Text by CLOT Magazine
If you are in NYC right now, there are still 3 nights left to catch the new Midnight Moment Takeover at Times Square by artist duo DRIFT (Dutch artists Lonneke Gordijn and Ralph Nauta) with filmmaker Sil van der Woerd.
Running every day until December 30, from 11:57 pm to midnight, the famous big screens in times square project massive concrete blocks drifting through the surreal and dreamlike natural landscapes of the Scottish Highlands in Drifters. DRIFT and van der Woerd’s Midnight Moment is co-presented with Creative Exchange Agency, a creative and cultural agency representing multidisciplinary artists across the fields of art, culture, design, photography, and film.
One moss-covered block floats through a forest; another emerges, dripping, from a peaceful lake; another hover above sheer cliffs and remote greenery. Juxtaposed against the natural backdrop, the constructs represent life forms attempting to find purpose and context within a world where they don’t belong. As they travel through misty vistas and the ruins of cities, thousands of these blocks eventually come together, seamlessly integrating into a built structure and asking whether the individual can truly disengage from the collective. Synchronized on over 80 electronic billboards each night in December, the film both contrasts and connects to the built environment of Times Square.
These floating concrete blocks have come to define DRIFT’s oeuvre, which uses kinetic and experiential work to illuminate parallels between human behaviour, technology and nature.
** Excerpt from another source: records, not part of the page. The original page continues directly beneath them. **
Mg2Cd2S3Se in Cm / r2SCAN / formation energy per atom: -1.21 eV atom⁻¹
Sr2Mn4Si3Ge in Amm2 / optB86b-vdW (remark: doubtful: the result may owe much to the strain of another method's geometry) / net magnetic moment μ: 1.20 Bohr magnetons per atom
cubic RhPdZnGa in F-43m, No. 216, (110) surface, film thickness 12.7 Å / PBEsol / workfunction: 4.89 eV
triclinic Sr$_{2}$ZrTaO$_{6}$ in P-1, No. 2, neutral oxygen vacancy (VO) (site 3 of 3), calculated in a cell of 30 atoms / HSE06 / density of states within about 0.4 eV of the Fermi energy: 0.221 states/eV per atom
Cd5STe4 in R3m, (11-20) surface, 4.5 Å film / SevenNet-0 (machine-learned potential) / E$_{surf}$: 0.12 J/m^2
orthorhombic Co$_{5}$PtAl$_{6}$ in Cmmm, No. 65, neutral aluminum-on-cobalt antisite defect (AlCo) (site 3 of 3), 36-site supercell, all Δμ = 0 relative to the elemental phases / r2SCAN (remark: doubtful) / E$_{form}$: 0.95 eV
hexagonal TaW$_{2}$MoSe$_{8}$ in P-6m2, No. 187, neutral lithium interstitial defect (Li$_\text{i}$), 36-site supercell, all Δμ = 0 relative to the elemental phases / rVV10 / E$_{form}$: -0.46 eV
InAlAs2 in P3m1, (11-20) surface, 4.1 Å film / evGW0@r2SCAN / theoretical band gap E$_{g}$: 3.53 eV
FeVO4 in Imma, As substituting for O (next to 1 V), 1 in 16 / PBEsol (remark: doubtful: the moment doesn't fit the electron count, so bands are partly filled on this k-mesh) / theoretical gap between the highest occupied and lowest unoccupied levels: 0.000 eV
half-Heusler VRuSb, (110) surface, film thickness 8.4 Å / r2SCAN+rVV10 / IP: 4.45 eV
orthorhombic Ba$_{3}$Sb$_{2}$O in Pbam, No. 55, silicon dopant on an antimony site (SiSb) (site 1 of 2), on 1 of 16 sublattice sites / r2SCAN / M$_{tot}$ per cell: 1 μ_B / maximum site-projected spin moment: 0.261 μ_B
A15 Mo3Ge in Pm-3n, Ti substituting for Mo, 1 in 24 / PBEsol / density of states within about 0.4 eV of the Fermi energy: 0.490 states/eV per atom
LiAg2PSe4 in I-42m / PET-OMAD-S (machine-learned potential) / Debye characteristic temperature from elastic data: 176.8 K
TaPtSe3Te in Cm, sheet, 4 layers / rev-vdW-DF2 / density of states within about 0.2 eV of the Fermi energy: 0.557 states/eV per atom
K4MnCl6 in Im-3m / PBEsol+DMFT / largest screened d-shell local moment in the paramagnetic phase: 4.871 μ_B / largest instantaneous d-shell moment m$_{inst}$: 4.884 μ_B
orthorhombic LiZnCl$_{3}$ in Cmc2$_{1}$, No. 36, two-dimensional (2D) nanosheet, 2L / vdW-DF3-opt2 / E$_{vac}$ − E$_{CBM}$: 3.55 eV
tetragonal Ru$_{3}$RhAl$_{4}$ in I4/mmm, No. 139, (100) surface, film thickness 6.3 Å / LDA (remark: doubtful: it includes the strain energy of another functional's geometry) / E$_{surf}$: 2.80 J/m^2
orthorhombic Ag$_{2}$SiSTe$_{2}$ in Cmc2$_{1}$, No. 36 / r2SCAN+D3(BJ) (remark: doubtful: it includes the strain energy of another functional's geometry) / formation energy per atom: -0.17 eV atom⁻¹
FePt$_{8}$, (100)-oriented film, ~8 Å slab cut parallel to {110} of the cubic parent structure, with Pd occupying the outermost Pt sites / PBEsol / mean nearest-neighbour distance: 2.665 Å / distance between the outermost atomic planes: 6.759 Å / d$_{NN}$ between a substituted site and the rest of the film: 2.620 Å
orthorhombic ordered PbS$_{0.8}$Te$_{0.2}$ in Immm, No. 71, neutral sulfur vacancy (VS) (site 2 of 2), calculated in a cell of 30 atoms / DD-r2SCANH / theoretical largest gap near E$_{F}$: 0.479 eV / theoretical gap between the highest occupied and lowest unoccupied levels: 0.479 eV
Ti$_{2}$In$_{5}$, (100)-oriented film, approx. thickness 10 Å, Zn instead of the outermost In / PBEsol / spin polarization near E$_{F}$: 6.91 % / maximum site-projected spin moment: 0.907 μ_B
monoclinic In$_{6}$SSe$_{8}$ in Cm, No. 8, neutral indium vacancy (VIn) (site 2 of 6), calculated in a cell of 45 atoms / r2SCAN (remark: doubtful: the cells may differ in a second way, such as a distortion that only some of them made, so their differences needn't come from the stated change) / theoretical largest gap near E$_{F}$: 0.797 eV / theoretical gap between the highest occupied and lowest unoccupied levels: 0.000 eV
tistarite (Ti$_{2}$O$_{3}$), rhenium dopant on a titanium site (ReTi), on 1 of 16 sublattice sites / r2SCAN+D3(BJ) / density of states within about 0.4 eV of the Fermi energy: 0.450 states/eV per atom
orthorhombic LaFeSi$_{2}$ in Cmcm, No. 63, (001) surface, film thickness 6.0 Å / r2SCAN / workfunction: 3.42 eV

Drifters is included in DRIFT’s current solo exhibition, ‘ Fragile Future’ at The Shed, presented by Superblue and The Shed. In the exhibition, the artists take audiences on a journey through a series of interconnected installations – exploring the universal search for origin, destination, and connection and the power to be found in relinquishing control when embracing change. DRIFT offers hopeful futures and alternative perspectives to our understanding of the Earth’s makeup.